Mark Perakh · 9 September 2004
Re comment 7487: You wrote that the quoted piece was on Landover Baptist Church's site "for awhile." I take it as a statement that it is not any longer there. If this is so, good that the quote appears on this blog. It is such a fine example of the impotent fury of those mad anti-evolution fanatics who have learned such words as Orwellian but in fact just display their blinding hatred of reason, for all to see.
Mark Perakh · 9 September 2004
I was told that Landover Baptist site is a parody. If so, it is a very realistic parody - I have heard similar diatribes delivered in earnest.
Reed A. Cartwright · 9 September 2004
At the atheist march on washington last year (or was it two years ago), the pastor of Landover Baptist was given "equal-oppurtunity" time to speak. He gave an amazing fire and brimstone sermon, which for whatever reason caused the christian protestors to get angry. He then chewed them out for being sign holding wusses.

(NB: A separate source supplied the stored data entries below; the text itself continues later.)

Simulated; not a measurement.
{"formula": "ZrIrIn", "space_group": "Pnma", "property": "optical response and colour of a metal", "method": {"name": "r²SCAN", "program": "dft", "known_error": "In our tests on 21 metals, its reflectance near 633 nm missed the measured one by 4 percentage points in the median, but by 19 to 28 in copper, TiN and AuAl₂, and in an earlier test by 38 in VN."}, "notes": ["The spectrum is that of independent particles, without local fields or spin–orbit coupling. The free electrons' damping isn't calculated, but taken as 0.1 eV. The transitions between bands are smeared by 0.1 eV, and their lifetimes, which would smooth peaks and dips, are left out.", "A reflectance is a flat surface's at normal incidence, and the colour is that of its mirror reflection in daylight. They and ε are means over polarisations. The film is free-standing and has that mean ε, and the sunlight is AM1.5G. The sphere is far smaller than the wavelength, and a value for a range is a mean over photon energy.", "The lowest plasmon is taken as the first energy at which ε₁ rises through zero with an ε₂ under 2, or under 5 if that zero is sharp. The strongest peak of energy loss can lie far higher. Over 8 eV ε₁ often grazes zero, so the plasmon can be many eV wide, and another zero could have counted. Its energy hasn't been tested against measurement."], "caution": "The crystal's structure or ground state is in some doubt; see the notes after the results.", "values": {"unscreened_plasma_energy_of_free_electrons_eV": 2.9, "least_unscreened_plasma_energy_over_polarisations_eV": 2.68, "polarisation_of_plasmon_and_onset": "along a", "lowest_plasmon_eV": 14.15, "interband_onset_eV": null, "reflectance_percent": {"450 nm": 51, "550 nm": 48, "633 nm": 52, "650 nm": 53}, "permittivity_at_633_nm": {"ε1": 2.1, "ε2": 20}, "interband_ε2": {"0.5 eV": 56, "0.75 eV": 46, "1 eV": 41, "1.25 eV": 29, "1.5 eV": 23, "2 eV": 19, "3 eV": 17, "5 eV": 12}, "colour_CIELAB": {"L*": 76, "a*": 3, "b*": -2, "C*": 3}, "sunlight_absorbed_by_an_opaque_piece_percent": 45, "daylight_through_a_10_nm_film_percent": 25, "width_of_hyperbolic_range_eV": 0.0, "absorption_of_a_small_sphere_in_water_um2_per_um3": {"400 to 700 nm": 13, "700 to 1350 nm": 4.8}, "mean_interband_ε2_from_800_to_2500_nm": 38}, "structure": {"cell": {"a": 6.655, "b": 4.407, "c": 8.062}, "sites": [["Zr", "4c", 0.0179, 0.25, 0.1672], ["Ir", "4c", 0.2233, 0.25, 0.8906], ["In", "4c", 0.1399, 0.25, 0.5642]], "relaxed_in": "r²SCAN", "starting_structure": "a calculated one from the Alexandria database"}, "ground_state": {"method": "r²SCAN", "program": "dft", "energy_above_hull_meV_per_atom": 24, "magnetic_order": "none"}, "notes_on_the_results": {"notes": ["The free electrons' plasma energy is 2.90 eV (3.1 along a, 2.9 along b and 2.7 along c). The plasmon is given for light polarised along a, where the crystal conducts best. That polarisation's ε₁ first rises through zero at 0.48 eV, but with an ε₂ of 83 that is too damped to count as a plasmon. The lowest zero that is sharp, or has little loss, is the plasmon at 14.15 eV.", "For light polarised along a, the ε₂ of the transitions between bands is already over 1 at 0.3 eV, the lowest energy that is looked at, so no onset is given. A clear window, in which it stays under 1 just above the plasmon, is looked for only where the plasmon lies under 5 eV.", "At 633 nm, by axis, ε is −3.8 + 22i along a, 3.0 + 17i along b and 7.1 + 21i along c. Depending on the polarisation, it reflects 59% along a, 48% along b and 50% along c, a contrast of 11 points.", "The absorption of a small sphere of it in water has no strong, clear peak between 0.5 and 5 eV, but rises to 43 μm² per μm³ by 5 eV. The sphere's plasmon needs ε₁ near −3.5 and a small ε₂.", "From 2.44 eV to 3.35 eV, ε₁ is negative for one polarisation and positive for another, and that is the widest of several such stretches. But to count as hyperbolic it has to be larger in size than ε₂ in both, and no such range is 0.05 eV wide. Within that stretch it comes nearest at 2.64 eV, where ε is −2.3 + 17i along a, 4.8 + 18i along b and 7.6 + 22i along c.", "The remaining notes are on the crystal's structure and ground state.", "Another structure of this formula, one from OQMD in space group P-62m, lies 20 meV per atom below the crystal."]}, "run_times": {"this_property": ["r²SCAN single point with independent-particle optics (12 atoms, 240 k-points, 60-point k-mesh for the optics, 195 bands, k·p interpolation between the k-points): 2.1 min on 4 vCPUs (Intel Xeon)."]}}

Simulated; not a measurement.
{"series": "Al adatoms on Al(111), under strain", "what_changes": "the biaxial strain", "about": "These values are gathered from the members' own records, and the series may have further members that aren't given here. A pair of members is compared in the methods that have both. The methods disagree on it if two put it in opposite orders, each by more than any stated margin, and it's otherwise too close to tell if one is within that margin. Signs are counted likewise. A percentage is null where the mean size is within the margin. Agreement between methods doesn't show that they're right.", "quantities": [{"quantity": "barrier for hopping, in the easiest direction, in eV", "methods_and_checks": [{"for": ["3% of biaxial compression", "1.5% of biaxial tension"], "about": "Plane-wave PAW in the DFT code. Sites and paths were searched on a learned potential that was corrected to each member's first method, and were converged in every semilocal one, while any hybrid's values are single points. A barrier for hopping is the highest saddle on the lowest route that was found from the adatom's lowest site to a copy of it, less that site's energy. On flat faces, mostly of metals, r²SCAN+rVV10's barriers have a median error of 28% against 84 measurements, which misses our mark of 20%. No strained, capped, alloyed or partly covered metal was among them."}, {"for": ["no strain"], "about": "Plane-wave PAW in the DFT code. Sites and paths were searched on a learned potential that was corrected to each member's first method, and were converged in every semilocal one, while any hybrid's values are single points. A barrier for hopping is the highest saddle on the lowest route that was found from the adatom's lowest site to a copy of it, less that site's energy. On flat faces, mostly of metals, r²SCAN+rVV10's barriers have a median error of 28% against 84 measurements, which misses our mark of 20%."}], "members": [{"member": "3% of biaxial compression", "r²SCAN+rVV10": 0.029, "PBEsol": 0.015, "RPBE": 0.015}, {"member": "no strain", "r²SCAN+rVV10": 0.049, "PBEsol": 0.038, "RPBE": 0.038}, {"member": "1.5% of biaxial tension", "r²SCAN+rVV10": 0.055, "PBEsol": 0.039, "RPBE": 0.041}], "agreement": {"margin": 0.02, "all methods": {"on_each_member's_sign": {"agree": 2, "disagree": 0, "too_close_to_tell": 1}, "on_each_pair's_order": {"agree": 1, "disagree": 0, "too_close_to_tell": 2}}, "PBEsol against r²SCAN+rVV10": {"on_each_member's_sign": {"agree": 2, "disagree": 0, "too_close_to_tell": 1}, "on_each_pair's_order": {"agree": 1, "disagree": 0, "too_close_to_tell": 2}, "mean_difference": -0.0137, "mean_absolute_difference_as_percent_of_the_mean_size": 30.8, "mean_absolute_difference_in_changes_between_members_as_percent_of_their_mean_size": null}, "RPBE against r²SCAN+rVV10": {"on_each_member's_sign": {"agree": 2, "disagree": 0, "too_close_to_tell": 1}, "on_each_pair's_order": {"agree": 1, "disagree": 0, "too_close_to_tell": 2}, "mean_difference": -0.013, "mean_absolute_difference_as_percent_of_the_mean_size": 29.3, "mean_absolute_difference_in_changes_between_members_as_percent_of_their_mean_size": null}}}, {"quantity": "adsorption energy, in eV", "methods_and_checks": ["Plane-wave PAW in the DFT code. Sites and paths were searched on a learned potential that was corrected to each member's first method, and were converged in every semilocal one, while any hybrid's values are single points. An adsorption energy is from the clean slab and the free atom, and is negative where the atom binds. Against 26 measured adsorption energies of metal atoms, nearly all on metals, r²SCAN+rVV10's median error is 26% (0.53 eV; always guessing the measured median gives 15%), and it binds too strongly in 21. That misses our mark of 10%."], "members": [{"member": "3% of biaxial compression", "r²SCAN+rVV10": -2.594, "PBEsol": -2.746, "RPBE": -2.24}, {"member": "no strain", "r²SCAN+rVV10": -2.866, "PBEsol": -2.974, "RPBE": -2.454}, {"member": "1.5% of biaxial tension", "r²SCAN+rVV10": -2.931, "PBEsol": -3.027, "RPBE": -2.539}], "agreement": {"margin": 0.02, "all methods": {"on_each_member's_sign": {"agree": 3, "disagree": 0}, "on_each_pair's_order": {"agree": 3, "disagree": 0}}, "PBEsol against r²SCAN+rVV10": {"on_each_member's_sign": {"agree": 3, "disagree": 0}, "on_each_pair's_order": {"agree": 3, "disagree": 0}, "mean_difference": -0.119, "mean_absolute_difference_as_percent_of_the_mean_size": 4.2, "mean_absolute_difference_in_changes_between_members_as_percent_of_their_mean_size": 16.6}, "RPBE against r²SCAN+rVV10": {"on_each_member's_sign": {"agree": 3, "disagree": 0}, "on_each_pair's_order": {"agree": 3, "disagree": 0}, "mean_difference": 0.386, "mean_absolute_difference_as_percent_of_the_mean_size": 13.8, "mean_absolute_difference_in_changes_between_members_as_percent_of_their_mean_size": 17.2}}}]}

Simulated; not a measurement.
{"formula": "K3MnU2Se6", "space_group": "C2/m", "property": "orbital make-up of the electronic states", "method": {"name": "r²SCAN+rVV10, with Löwdin's projections of the states", "program": "our DFT code", "known_error": "In our tests on 61 crystals, our DFT code and VASP agreed within 0.05 eV on a centre and 1 point on a share nine times in ten, but another choice of orbitals often changes a share by 10 to 60% of itself, and typically moves a centre by 0.1 eV, or by 0.3 for an early metal's d and 0.7 for a metal's p."}, "notes": ["Our DFT code projects the states on free atoms' orbitals, made orthogonal by Löwdin's method, and our own script averages over energy, so counts and shares are approximate.", "A shell's centre is the mean energy of the middle 80% of its filled states, over all its element's atoms, and its marks are the means around their 10% and 90% points. Its count includes its share of the bonds, so a formally empty shell has one too.", "Energies are from the valence-band top, and states are counted down to −12 eV, or −17 for K 3p, U 6d and Se 4p. A shell may have gaps between its marks, so its centre is a mean and needn't be a level. Weight in a distant band can pull a mark far out, and the centre too.", "In reality the 5f states of U are much changed by spin–orbit coupling and by correlation, which are left out, so their figures are only a rough guide.", "The shares of the highest filled and the lowest empty state are means over any states that are degenerate with them. Those within 0.3 eV can differ, since a flatter band nearby can outweigh that state.", "The rest of the states lies in shells that aren't named, such as most elements' outer s, or in no orbital, as between the atoms. Most metals' empty p shells aren't projected on, so their neighbours' counts and shares take in part of that weight.", "The d shell of U is wide enough to take in part of the neighbours' states, so its weight in the filled states can be too high.", "These states are calculated without spin–orbit coupling, which would split Se 4p.", "The remaining notes are on the crystal's structure and ground state.", "A partly filled 5f shell has several states in r²SCAN, and a calculation can end in one that is up to 0.1 eV per atom above the lowest, with another gap and another ranking of the magnetic orders.", "The ground state's moments on uranium are the spins alone, without the orbital moments that spin–orbit coupling brings. The real moments on uranium, and their order, may be quite different, or they may vanish.", "r²SCAN puts the filled 5f levels of uranium too high and the empty ones too low, so the real gap may be much wider than r²SCAN's.", "r²SCAN+rVV10 can choose the wrong magnetic order, or give one to a crystal that really has none."], "caution": "The crystal's structure or ground state is in some doubt; see the notes after the results.", "values": {"filled_shells": {"K 3p": {"electrons_per_atom": 6.0, "centre_eV": -14.64, "lower_mark_eV": -14.8, "upper_mark_eV": -14.4}, "Mn 3d": {"electrons_per_atom": 5.3, "centre_eV": -3.84, "lower_mark_eV": -4.5, "upper_mark_eV": -2.0}, "U 6d": {"electrons_per_atom": 2.2, "centre_eV": null, "lower_mark_eV": null, "upper_mark_eV": -2.3}, "U 5f": {"electrons_per_atom": 3.0, "centre_eV": -0.66, "lower_mark_eV": -2.5, "upper_mark_eV": -0.2}, "Se 4p": {"electrons_per_atom": 4.8, "centre_eV": -3.02, "lower_mark_eV": -4.3, "upper_mark_eV": -2.0}}, "shares_within_0.3_eV_of_the_valence_band_top_percent": {"U 5f": 88, "Se 4p": 5, "U 6d": 4, "the rest": 2}, "shares_within_0.3_eV_of_the_conduction_band_bottom_percent": {"U 5f": 74, "Se 4p": 17, "U 6d": 4, "Mn 3d": 1, "the rest": 3}, "shares_of_the_highest_filled_state_percent": {"U 5f": 82, "Se 4p": 8, "U 6d": 7, "the rest": 3}, "shares_of_the_lowest_empty_state_percent": {"U 5f": 77, "Se 4p": 13, "U 6d": 4, "Mn 3d": 1, "the rest": 5}}, "structure": {"cell": {"a": 7.293, "b": 12.423, "c": 7.926, "beta": 107.7}, "sites": [["K", "2a", 0, 0, 0], ["K", "4g", 0, 0.3338, 0], ["Mn", "2d", 0, 0.5, 0.5], ["U", "4h", 0, 0.168, 0.5], ["Se", "4i", 0.2433, 0, 0.7025], ["Se", "8j", 0.2298, 0.3373, 0.7073]], "relaxed_in": "r²SCAN+rVV10", "starting_structure": "a calculated one from the Alexandria database"}, "ground_state": {"method": "r²SCAN+rVV10", "program": "our DFT code", "energy_above_hull_meV_per_atom": 17, "magnetic_order": "antiferromagnetic"}, "notes_on_the_results": {"notes": ["Part of U 6d lies far down, among the s bands, which pull its lower mark down to −13.0 eV, and can pull its centre too, which comes out at −4.66 eV, so neither is given as a value.", "The highest energy at which K 3p holds most of the states is −14.51 eV, and the next band begins 0.75 eV above that.", "The remaining notes are on the crystal's structure and ground state.", "The ground state's band edges weren't searched for again with spin–orbit coupling, so its gap with that may be too wide."]}, "run_times": {"this_property": ["Our DFT code, r²SCAN+rVV10 single point with density of states, with its SCF unconverged (48 atoms, 3×3×3 k-mesh, 144-point k-mesh for the density of states, spin-polarised): 11 min on 16 vCPUs (Intel Xeon).", "Our DFT code, r²SCAN+rVV10 single point with density of states (48 atoms, 3×3×3 k-mesh, 144-point k-mesh for the density of states, spin-polarised): 44 min on 32 vCPUs (Intel Xeon).", "Together these used 26 vCPU-hours."]}}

Dave W. · 9 September 2004
Nick · 23 September 2004
Nick (Matzke) · 26 September 2004
Glenn Branch · 26 September 2004
New denizens of the Steve-o-sphere include Stephen Mackessy (home page) and Stephen Abedon (CV in PDF form; see p. 3).
Reed A. Cartwright · 26 September 2004
I will have access to CHE in the comming weeks.
Nick · 29 September 2004
The Morphology of Steve makes another blog.